There’s a scene in the 1991 film “Hook” where Robin Williams’ character Peter Banning (who doesn’t yet believe he is the real Peter Pan) is sitting down for dinner with The Lost Boys. When everyone starts to eat, Peter realizes that there is in fact no food in the pots or on the plates. Tinkerbell (played by Julia Roberts) simply says “Eat!” with a shrug. Peter responds “What’s the deal? Where’s the real food?” Tink explains that he needs to use his imagination, and when Peter scoops his spoon into an empty bowl and pretends to launch it across the table, some sort of pink and blue dessert hits the current leader of The Lost Boys, Rufio (played by Dante Basco), right in the face. In an instant, it had all become real to Peter, and there was an enormous feast in front of him.
When I first saw a set of Bienenstock Natural Playgrounds Wacky Posts, I felt a little bit like Peter Banning. I didn’t quite understand what I was looking at, or what these posts sticking out of the ground were for. I think this is also the case for a lot of people investigating getting a natural playground designed and installed. They tend to feel like something is missing, and to be completely honest, there is. Don’t worry, I’ll tell you what it is right now before you click away. It’s one simple word: imagination.
I spoke with our Director of Training and Education, Jill Bienenstock, hoping for some insight into what some Wacky Posts and other natural playground components with a healthy dose of imagination can get you. I had my pen and paper ready, and still couldn’t keep up.
I think what is so great about Wacky Posts is that they make a perfect starting point for so many things. One of the most common things that children love to do outside is build a fort. Throw a blanket over top of the wacky posts, wrap them in fabric, and you have a perfect hideout.

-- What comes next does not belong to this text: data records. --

| compound | case | functional | remark | result |
|---|---|---|---|---|
| HfCp(NMe2)3 adsorbed on bare anatase TiO2(101) | coverage 0.52 per nm², intact | RPBE-D3//r2SCAN+rVV10 | not checked against measurements; the gap nearly closes, so it's sensitive to the cell and method | adsorption energy (negative if bound) -1.36 eV |
| gaseous Cu(C2H4) | name: (ethylene)copper | PBE0-D3(BJ)//ωB97X-D3(BJ) | not checked against measurements | IP_vert 6.38 eV; adiabatic ionization energy 5.94 eV; E(neutral) − E(anion) with both at the neutral equilibrium geometry 0.40 eV; adiabatic electron affinity (anion is a weakly bound complex of fragments) 0.97 eV; vertical detachment energy (VDE) of the anion as a loosely bound fragment complex 1.18 eV |
| gas-phase reaction BiH2(NCO) → BiH2 + NCO | - | a collision-limit estimate on r2SCAN-D4//PBE0-D3(BJ) | not checked against measurements | log10 of the upper-bound first-order rate constant (s⁻¹) in the high-pressure limit at 200 °C -12.3; log10 of the upper-bound first-order rate constant (s⁻¹) in the high-pressure limit at 300 °C -7.1; log10 of the upper-bound first-order rate constant (s⁻¹) in the high-pressure limit at 400 °C -3.4 |
| zircon-type hafnium(IV) silicate | point defect F(O), charge 0, spin 1/2, about Cs symmetry, nucleus: O with 1 Si at 1.64 Å and 2 Hf at 2.10 to 2.29 Å, 2.85 Å from the atom with the most spin, mean of 2 alike | PBEsol on HSE06 geometries | this charge is never the stable one; the sign means little, as η is near 1 | electric quadrupole interaction constant eQV_zz/h of O-17 -2.43 MHz |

First-principles data

crystal  symmetry  case  functional  remark  result
HfFeSi  P4/nmm  -  optB88-vdW  -  electronic DOS in a window of about ±0.2 eV centered on the Fermi energy 0.543 states/eV per atom
MnCd2  P4/mmm  -  TM  not the ground state  heat of formation 0.34 eV per atom
C8H7Cl4N2O2  P2_1/m  at 1.5 GPa  LDA  -  electronic DOS in a window of about ±0.4 eV centered on the Fermi energy 0.039 states/eV per atom
Cs2Hg2Br2I3Cl  Pm  -  r2SCAN  -  computed bandgap 2.49 eV
Ni12In3Sn  P4/mmm  -  vdW-DF2  -  net magnetic moment μ 0.00 Bohr magnetons per atom
Gd3Cd7  Cmmm  -  PBEsol  -  net magnetic moment μ 2.16 Bohr magnetons per atom
As3N5  C2/c  at 20 GPa  HSE06  -  computed bandgap 3.02 eV
BaZn2Si2O7  Cmcm  [100], [001] shear strain component = +4.5%  mTASK  -  harmonic mean of the directional hole effective masses 2.473 m_e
Formula	Symmetry	System	Functional	Remark	Result	expt.
β-diniobium nitride	-	-1.2% biaxial strain in the (0001) plane	GGA-PBE	doubtful: the k-mesh, or the interpolation on it, may be too coarse	average DOS within approximately ±0.2 eV of the Fermi level 0.371 states/eV per atom	-
GeSc2Te4	R-3m, #166	-	rVV10	-	crystal density 5.301 g/cm³; average nearest-neighbor distance ⟨dNN⟩ 2.934 Å; unit-cell edge length a 4.209 Å; unit-cell edge length c 41.23 Å; mean Sc-site bond distance (CN = 6) 2.982 Å	-
ordered Ba0.5Sr0.5HfO3	P4/mmm, #123	+0.5% uniaxial strain along [001]	CHGNet 0.3.0+D3(BJ) (machine-learned potential)	-	average volume per atom 14 Å³ per atom	-
Ru3SiGe4	P3m1	-	r²SCAN	-	average DOS within approximately ±0.2 eV of the Fermi level 0.697 states/eV per atom	-
TiVSi4	P2/c	+1% uniaxial strain along [100]	LDA	-	average volume per atom 13 Å³ per atom	-
gallium phosphide	R-3m, #166	-	PBE+D3	-	polycrystalline longitudinal sound velocity 6.008 km s⁻¹; transverse sound velocity vt of the polycrystalline aggregate 3.550 km s⁻¹; Debye temperature ΘD from the average sound velocity 424.2 K	GaP (F-43m): longitudinal speed of sound = 6.32 km/s (298 K), transverse speed of sound = 3.75 km/s; GaP (zincblende, F-43m): Debye temperature = 445 K
MgBi2TiO6	R-3, #148	+1.5% biaxial strain in the (0001) plane	GGA-PBEsol	-	average volume per atom 12 Å³ per atom	-
theta-Al2O3	C2/m	-1% biaxial strain in the (001) plane	HSE06@PBE	-	computed band gap Eg 6.4 eV	unstrained Al2O3 (θ, C2/m): band gap = 7.4 eV
ordered W0.5Mo0.5S1.25Se0.75	-	nanosheet, +1.2% uniaxial strain in its plane, at right angles to a shortest lattice vector	r²SCAN	-	unit-cell edge length a 3.226 Å; b-axis length 11.33 Å; average nearest-neighbor distance ⟨dNN⟩ 2.439 Å; distance between the outermost atomic planes 3.296 Å; shortest bond length from Se to its first coordination sphere 2.523 Å; distance from selenium to the furthest atom in its first coordination sphere 2.545 Å	-
TaNb3CN3	Pmm2, #25	+1% uniaxial strain along [001], other dimensions held	PET-OMAD-S (machine-learned potential)	-	E_strain 1.678 meV per atom; axial stress under uniaxial loading (tensile positive) 4.896 GPa	-
Si3C5	-	nanosheet, +0.8% biaxial strain in its plane	GGA-PBE	-	average nearest-neighbor distance ⟨dNN⟩ 1.598 Å; distance between the outermost atomic planes 3.183 Å; shortest bond length from C to its first coordination sphere 1.374 Å; distance from carbon to the furthest atom in its first coordination sphere 1.744 Å	-
InLi7O4	Pmmm, #47	-	MACE-MPA-0 (machine-learned potential)	-	formation energy from the elements -1.5 eV per atom	-
ordered ZrS0.25Se1.5Te0.25	P3m1, #156	+1% biaxial strain in the (0001) plane	PBE+D3(BJ)	-	average volume per atom 25 Å³ per atom	-
Ge9Si5	R3m, #160	-	GGA-PBEsol	-	electron band mass 0.25 m_e	-
rock salt germanium monosulfide	-	-	LDA	-	average volume per atom 18 Å³ per atom	GeS (Pnma): volume = 20.54 Å³/atom (diffraction)
MgPd	Pm-3m, #221	on the lattice of MgAu	LDA (VWN)	-	free-carrier plasma energy averaged over all directions 7.408 eV; (ρλ)_avg over directions 8.548 10⁻¹⁶ Ω m²	-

First-principles data

According to r2SCAN+rVV10, K₂BeSnS₄ in I4̄2m, no. 121 has a density of 3.07 g/cm³, an energy above competing phases of 40 meV/atom and a cohesive energy of 3.78 eV/atom.
According to r2SCAN, NaSb₃O₄I₂ in P1, no. 1 has a density of 5.07 g/cm³, an energy above competing phases of 38 meV/atom and a cohesive energy of 3.50 eV/atom.
According to r2SCAN+D4, β-zinc molybdate has a density of 5.78 g/cm³ and an energy above competing phases of -42 meV/atom. In experiments on ZnMoO4 (P-1), the density is 4.34 g/cm³.
At the r2SCAN level, KLiBaZnF₆ in F4̄3m, no. 216 shows a density of 4.63 g/cm³, an energy above competing phases of -1 meV/atom and a cohesive energy of 4.44 eV/atom.
At the r2SCAN level, Sr₂Zr(CN₂)₄ in Pmna, no. 53 shows a density of 2.86 g/cm³, an energy above competing phases of 20 meV/atom and a cohesive energy of 6.01 eV/atom.
According to r2SCAN, Cs₃NaTe₂ in Cmcm, no. 63 has a density of 3.71 g/cm³ and a cohesive energy of 2.47 eV/atom.
According to r2SCAN+rVV10, LiNbO3-type MgTiO3 in R3c has a density of 3.95 g/cm³, an energy above competing phases of 21 meV/atom and a cohesive energy of 6.33 eV/atom. When MgTiO3 (R-3) is measured, the density is 3.85 g/cm³.
According to PBE, KHf2N3 in I4/mmm has a density of 7.79 g/cm³, an energy above competing phases of -102 meV/atom and a cohesive energy of 6.26 eV/atom.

First-principles data

We ran r²SCAN on the (110) surface of Cs3Te2Se2 (space group P-1) (13.1 Å film) and found that its calculated E_gap is 0.00 eV.
When the (010) facet of silver gold sulfide (Ag₃AuS₂) (space group Ibam) (12.7 Å film) is calculated with HSE06, the calculated direct gap E_g,dir is 2.369 eV.
When the point defect Zn_Al (next to 3 Ag and 9 Al) in AgCuAl₂ intermetallic (space group P3m1) (1 in 18) is calculated with LDA, the electronic DOS in a window of about ±0.4 eV centered on the Fermi energy is 0.288 states/eV per atom.
When Te₃As₄ (space group C2/m) is calculated with MS0, the electronic DOS in a window of about ±0.4 eV centered on the Fermi energy is 0.174 states/eV per atom.
We ran PBEsol on the (010) facet of YPd₆Zn₅ intermetallic (space group Cmmm) (12.3 Å film) and found that its γ_surf is 1.60 J/m2.
We ran r2SCAN+rVV10 on the (100) facet of MoIr₂Co intermetallic (space group I4/mmm) (5.7 Å film) (remark: doubtful: it includes the strain energy of another functional's geometry) and found that its γ_surf is 3.66 J/m2.
We ran HSE06 on a (100)-oriented film of lanthanum palladium antimonide (LaPdSb₂) (about 9 Å thick, with As for the outermost Sb) and found that its calculated E_gap is 0.00 eV.
We ran HSE06 on the (11-20) surface of YHfPt4Ga2 (space group P-6m2) (4.3 Å film) and found that its calculated E_gap is 0.00 eV.
We ran PBEsol on the (100) facet of yttrium copper oxide (Y₂Cu₂O₅) (space group C2/m) (22.9 Å film) and found that its electronic DOS in a window of about ±0.2 eV centered on the Fermi energy is 0.305 states/eV per atom.
When ordered PbSe₀.₃₇₅S₀.₆₂₅ (space group P2/m) is calculated with r²SCAN, the median optical excitation energy is 3.144 eV.
When the point defect Ga_Ge in RbGeFBr₂ (space group P2₁/m) (1 in 6) is calculated with MACE-MPA-0 (machine-learned potential), the energy of substitution is 0.10 eV.
When the (0001) facet of magnesium vanadium oxide (Mg₃V₂O₈) (space group R-3m) (4.6 Å film) is calculated with SevenNet-0 (machine-learned potential), the γ_surf is 1.51 J/m2.
When barium palladium copper phosphide (BaPdCu₅P₂) (space group P4/mmm) is calculated with r²SCAN, the electronic DOS in a window of about ±0.4 eV centered on the Fermi energy is 0.326 states/eV per atom.
We ran r²SCAN on a neutral Cu-on-In antisite in Pd4Cu3In2 (space group C2/m) (36-atom cell) and found that its electronic DOS in a window of about ±0.4 eV centered on the Fermi energy is 0.370 states/eV per atom.
When Hf₂PdAg₃ intermetallic (space group P4mm) is calculated with PBEsol, the electronic DOS in a window of about ±0.4 eV centered on the Fermi energy is 0.411 states/eV per atom.
We ran optPBE-vdW on a neutral Pb vacancy (site 4 of 7) in Pb7S5SeTe (space group Cm) (42-atom cell, from the pure elements) (remark: doubtful: it includes the strain energy of another functional's geometry) and found that its E_f is 2.29 eV.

Calculated properties

| Compound | Space group | System | Functional | Remark | Result |
|---|---|---|---|---|---|
| MnRhTe | F-43m | (110) surface, 8.6 Å film | r²SCAN | - | workfunction 4.5 eV |
| GdRu2B2 | Fddd | (001) surface, 7.3 Å film | HSE06 | - | magnetization M 1.4 μB/atom |
| Ti6P2O | C2/m | - | mBEEF | - | density of electronic states g(E) within roughly 0.4 eV on either side of the Fermi level 0.629 states/eV per atom |
| cinnabar (mercury sulfide) | P3221, trigonal | point defect Pb_Hg, substitution level 1/12 | r²SCAN+rVV10 | - | ΔE_sub -0.4 eV |
| Ni2V2O7 | C2/c | - | r²SCAN | not the ground state | magnetization M 0.4 μB/atom |
| IrRhZnSn | - | (110) film, about 9 Å thick, with Ru for the outermost Ir | HSE06 | - | workfunction 4.7 eV |
| Ti4Co7Ge6 | Im-3m, cubic | point defect Bi_Ge, substitution level 1/12 | HSE06 | - | ΔE_sub 2.6 eV |
| TaMo2CN2 | P-6m2, hexagonal | - | PBEsol | without LO-TO splitting | top zone-centre optical mode 683 cm^-1 |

Calculated properties

Sr2Ta5Fe4Co2Sb5S2 [I-4m2] by DFT-r2SCAN => net magnetization 0.00 μB per atom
{"formula": "Ca2CoCu2O5", "sg": "Cmmm", "xc": "MACE-MPA-0 (machine-learned potential)", "remark": "doubtful: the cell and its end members may not have kept one structure", "mixing enthalpy with respect to Cmmm Ca2Cu3O5 and Cmmm Ca2Co3O5 [meV atom⁻¹]": 2.675}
DFT results

With r²SCAN, we obtain for a substitutional titanium impurity at the bismuth site in CaBi2O6 in #136 (1/8 substitution) an a-axis length of 4.993 angstrom, a lattice parameter c of 10.01 angstrom, a mean dopant-site bond length (CN = 6) of 1.989 angstrom and a lattice volume change on a per-atom basis of -1.759 %.
With PBEsol, we obtain for PtCo2CuAl4 in #139 a R at 589 nm of 41.46 %, a refractive index at 589 nm of 3.142, an imaginary part of the refractive index at 589 nm of 2.077, a refractive index at 193 nm of 1.694 and an imaginary part of the refractive index at 193 nm of 2.285.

Computed values

r2SCAN molecular dynamics gives the recoil ejection of Cl from the surface of Si(111) surface capped with one H per outermost atom and then modified by adding HCl at an areal density of 1.7 nm⁻² (Cl knocked outward at 0° to the surface normal, starting 0.26 Å below the highest atom, 1 Cl-Si bond to the substrate, 1.15 nm² supercell at 0 K) (remark: not checked against measurements) an estimated asymptotic outward kinetic energy of Cl for an initial recoil energy of 4.911 eV of 0.16 eV and an estimated asymptotic outward kinetic energy of Cl for an initial recoil energy of 6.12 eV of 1.55 eV.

Simulation summary

| crystal | case | functional | remark | electronic reaction energy [eV] | reaction free energy with each gas at 1 bar (200 °C) [eV] | reaction free energy with each gas at 1 bar (300 °C) [eV] | reaction free energy with each gas at 1 bar (400 °C) [eV] |
|---|---|---|---|---|---|---|---|
| reaction 4 CoAl(s) + Co(iPr-amd)2(g) → 4 AlN(s) + 5 Co(s) + 15/2 C(s) + 17/2 CH4(g) | iPr-amd: N,N'-diisopropylacetamidinate | optB88-vdW//rev-vdW-DF2 | this method missed its lab check, putting depositions too far uphill | -12.96 | -18.13 | -19.04 | -19.93 |
| reaction WCl6(gas) + 7/2 SiH3N(CH3)2(gas) ⟶ WSi2(solid) + 3/2 SiCl4(gas) + 7/2 HN(CH3)2(gas) + 7/2 H2(gas) | - | rev-vdW-DF2 | this method missed its lab check, putting depositions too far uphill | -3.87 | -5.88 | -6.31 | -6.74 |
| NbF5(g) + 5/3 SiH3CH3(g) = Nb(s) + 5/3 SiF3CH3(g) + 5/2 H2(g) | - | RPBE//rev-vdW-DF2 | this method missed its lab check, putting depositions too far uphill | -1.52 | -2.21 | -2.34 | -2.48 |
| reaction CoCp(CO)2(g) + 2 SiH4(g) → CoSi2(s) + CpH(g) + 2 CO(g) + 7/2 H2(g) | - | RPBE//rev-vdW-DF2 | this method missed its lab check, putting depositions too far uphill | 0.23 | -1.94 | -2.35 | -2.77 |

Calculated properties

An ordered monolayer of the amine C10H6F17N (R-NH2 → RNH2*, R = 1H,1H,2H,2H-perfluorodecyl) on bare W(110) (2.83 molecules per nm², 1 per cell) was studied in rev-vdW-DF2 (remark: this kind of calculation missed its lab check), where its d_SAM (top uncoated-surface atom to top adsorbate atom, excl. H) equals 11.9 Å.
An ordered monolayer of the alkyne C10H18 (R-C≡CH → RCC* + ½ H2, R = octyl) on adsorbate-free Cu(111) surface (packing density 4.55 molecules/nm², 1 per supercell) was studied in rev-vdW-DF2 (remark: this kind of calculation missed its lab check), where its d_SAM (top uncoated-surface atom to top adsorbate atom, excl. H) equals 10.0 Å.
An ordered monolayer of the phosphonic acid C2H7O3P (R-PO(OH)2 → RPO3H* + H*, R = ethyl, H* on a surface anion) on adsorbate-free monoclinic HfO₂(1̄11) surface (packing density 4.58 molecules/nm², 2 per supercell) was studied in rev-vdW-DF2 (remark: this kind of calculation missed its lab check; a proton has passed between the heads, so the equation gives their average form), where its d_SAM (top uncoated-surface atom to top adsorbate atom, excl. H) equals 4.8 Å.
Within rev-vdW-DF2, an ordered monolayer of the thiol C12H26S (R-SH → RS* + H*, R = dodecyl, H* on a surface anion) on pristine α-Al₂O₃(0001) (packing density 5.11 molecules/nm², 1 per supercell) (remark: this kind of calculation missed its lab check) is found to have a d_SAM (top uncoated-surface atom to top adsorbate atom, excl. H) of 15.7 Å.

{"compound": "tetragonal YNbO4", "space_group": "I41/a", "measured": "density 5.7 g/cm³ (fergusonite, tetragonal, natural mineral)", "method": "BEEF-vdW", "theoretical density [g/cm3]": 5.30}
{"compound": "Au2InGa2Sn", "space_group": "P-4m2", "system": "(100) surface", "method": "r2SCAN+rVV10", "γ_surf [J/m2]": 0.83}
{"compound": "Cs7GdO5", "space_group": "P1", "method": "r2SCAN meta-GGA", "E_form [eV/atom]": -1.63}
{"compound": "WSe2 doped to 10^17.1 cm⁻³ with tantalum, grown at 600 °C in 10^−3.5 bar of hydrogen with the anion chemical potential a fraction 0.3 of the way from the anion-poor to the anion-rich limit, and subsequently annealed at 425 °C", "method": "r2SCAN", "remark": "in holes, at the solubility limit", "log₁₀(doping limit/cm⁻³)": 20.58}
{"compound": "sulvanite Cu3NbS4", "space_group": "P-43m", "method": "HSE06+D3", "theoretical smallest direct gap [eV]": 3.15, "theoretical density [g/cm3]": 4.31, "energy relative to competing phases [meV per atom]": 8}
{"compound": "YBeGe", "space_group": "P63/mmc", "system": "(0001) surface", "method": "r2SCAN+rVV10", "γ_surf [J/m2]": 1.98}
{"compound": "B-doped GeSi (50% Si, [B] = 10^19.2 cm⁻³) grown at 900 °C", "method": "HSE (25% exact exchange in Si, 33% in Ge) defect energies in mass action", "remark": "in holes, at the solubility limit", "log₁₀(doping limit/cm⁻³)": 18.55}
{"compound": "spinel MgSc2S4", "method": "r2SCAN meta-GGA", "net magnetic moment μ [Bohr magnetons per atom]": 0.00}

Q: What does DFT (PBE) give for Eu2In (Pnma)?
A: The magnetization M is 0.00 μB/atom.
In the lab, Eu2In (Pnma) shows a net moment of 4.8 μB/atom (a lower bound, at 5 K, by magnetisation in high fields, on a polycrystal).

Q: What does r²SCAN+rVV10 give for FeTiO2 (R-3m)?
A: The magnetization M is 1.15 μB/atom.

Q: What does PBE+U give for MnBeO₂ (I4̄2d, no. 122)?
A: The magnetization M is 0.00 μB/atom.

Task: estimate the r²SCAN+rVV10 result for Mg₃PN (P6₃/mmc, no. 194).
Answer: magnetization M 0.00 μB/atom

Q: What does DFT (PBE) give for GaNi₁₂Si₆ (R3̄m, no. 166)?
A: The magnetization M is 0.00 μB/atom.

Q: What does DFT (r2SCAN) give for CoS (Fm3̄m, no. 225)?
A: The magnetization M is 0.00 μB/atom.

Task: estimate the DFT (r2SCAN) result for Y₄Ba₃O₉ (R3̄c, no. 167).
Answer: magnetization M 0.00 μB/atom

Q: What does hybrid DFT (HSE06) give for YKCs₂F₆ (Fm3̄m, no. 225)?
A: The magnetization M is 0.00 μB/atom.

Q: What does hybrid DFT (HSE06) give for WLuLiO₅ (P2₁/c, no. 14)?
A: The magnetization M is 0.00 μB/atom.

Q: What does DFT (r2SCAN) give for CaCl2 (R-3m)?
A: The magnetization M is 0.00 μB/atom.

Q: What does r²SCAN+rVV10 give for Mn₃K₂S₄ (Ibam, no. 72)?
A: The magnetization M is 0.00 μB/atom.

Task: estimate the DFT (r2SCAN) result for Ni₂CuO₃ (C2/m, no. 12).
Answer: magnetization M 0.00 μB/atom

Task: estimate the DFT (r2SCAN) result for Mn2VO4 (Imma).
Answer: magnetization M 0.00 μB/atom

Q: What does DFT (r2SCAN) give for WFe4NiAl4 (P4/nmm) (remark: the magnetic order is undecided)?
A: The magnetization M is 0.00 μB/atom.

Q: What does DFT (r2SCAN) give for ZnEuCsO₃ (Cmcm, no. 63) (remark: the magnetic order is undecided)?
A: The magnetization M is 1.00 μB/atom.

Q: What does DFT (r2SCAN) give for VOs (Pm-3m)?
A: The magnetization M is 0.37 μB/atom.

Q: What does DFT (r2SCAN) give for KBi2 (Fd-3m)?
A: The magnetization M is 0.00 μB/atom.

Q: What does DFT (r2SCAN) give for IrS₂ (Pa3̄, no. 205) (remark: the magnetic order is undecided)?
A: The magnetization M is 0.22 μB/atom.

Task: estimate the DFT (r2SCAN) result for MnV₃B₂ (Amm2, no. 38).
Answer: magnetization M 0.03 μB/atom

Task: estimate the DFT (r2SCAN) result for CsK4Br5 (I4/mmm).
Answer: magnetization M 0.00 μB/atom

Task: estimate the r²SCAN+U result for Fe2VO5 (Cmc21).
Answer: magnetization M 0.00 μB/atom

Q: What does r²SCAN+U give for CrMn₂F₆ (P2₁/c, no. 14)?
A: The magnetization M is 0.00 μB/atom.

Q: What does DFT (PBE) give for PtEu₂ (Pa3̄, no. 205)?
A: The magnetization M is 4.68 μB/atom.

Task: estimate the hybrid DFT (HSE06) result for ZrNaSe₂ (R3̄m, no. 166).
Answer: magnetization M 0.00 μB/atom

Q: What does DFT (PBE) give for Os₂NdSi₂ (I4/mmm, no. 139) (remark: 4f moments left out)?
A: The magnetization M is 0.00 μB/atom.

Q: What does DFT (r2SCAN) give for CuPbCs₂F₆ (I4/mmm, no. 139)?
A: The magnetization M is 0.00 μB/atom.

Q: What does DFT (PBE) give for GaEu (Pm3̄m, no. 221)?
A: The magnetization M is 0.00 μB/atom.

Task: estimate the r²SCAN+rVV10 result for Bi2ZrS4 (R-3m).
Answer: magnetization M 0.00 μB/atom

Q: What does DFT (PBE) give for EuBa₂I₆ (R3̄, no. 148)?
A: The magnetization M is 0.78 μB/atom.

Q: What does r²SCAN+U+rVV10 give for TiMnLiI₆ (P312, no. 149) (remark: the magnetic order is undecided)?
A: The magnetization M is 0.00 μB/atom.

Task: estimate the r²SCAN+D3 result for CuTe₂I (P2₁/c, no. 14).
Answer: magnetization M 0.00 μB/atom

Q: What does DFT (PBE) give for CoW₂B₂ (Immm, no. 71)?
A: The magnetization M is 0.00 μB/atom.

Simulation summary

BaHo$_2$PdO$_5$ (space group #127) was studied in r2SCAN shifted to the HSE06 gap, where its real part of the refractive index at 589 nm with the electric field perpendicular to c equals 2.16 and its n (E ∥ c, λ = 589 nm) equals 2.27. Within r2SCAN shifted to the HSE06 gap, Li$_4$PdHfO$_6$ (space group #5) is found to have an index of refraction at 589 nm for light polarized perpendicular to the ab-plane of 2.18, a refractive index for 589 nm light polarised parallel to the a-axis of 2.30 and a refractive index along the b axis at 589 nm of 2.31. Within r2SCAN shifted to the HSE06 gap, BaY$_2$GeN$_4$ (space group #63) is found to have a refractive index for 589 nm light polarised parallel to the a-axis of 2.66, a refractive index along the b axis at 589 nm of 2.67 and a n (E ∥ c, λ = 589 nm) of 2.56. Within r2SCAN+U shifted to the HSE06 gap, FeV5(PO4)6 (space group P1) is found to have a refractive index at 589 nm for light polarized at 57° to a of 0.68, a refractive index at 589 nm in a direction 57° from the b axis of 1.79 and a refractive index at 589 nm for light polarized at 33° to a of 1.92.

In the colder months, they provide the perfect starting point to build up snow walls against. Fort-building is an amazing way for kids to be working on their imagination, team-building, and social skills with one another.
You can also grab some ratchet straps and make a slackline for children to walk along. Move the ratchet straps up and you have something to be used as a monkey bar, or for kids to hang upside-down from. These are great options for vestibular development as well as working on core and upper body strength.
Once my pen cooled down, I felt like my eyes were opened to the all the Wacky Post possibilities. I’m also quite certain I heard one of The Lost Boys whispering in my ear, “You’re doing it, Peter!”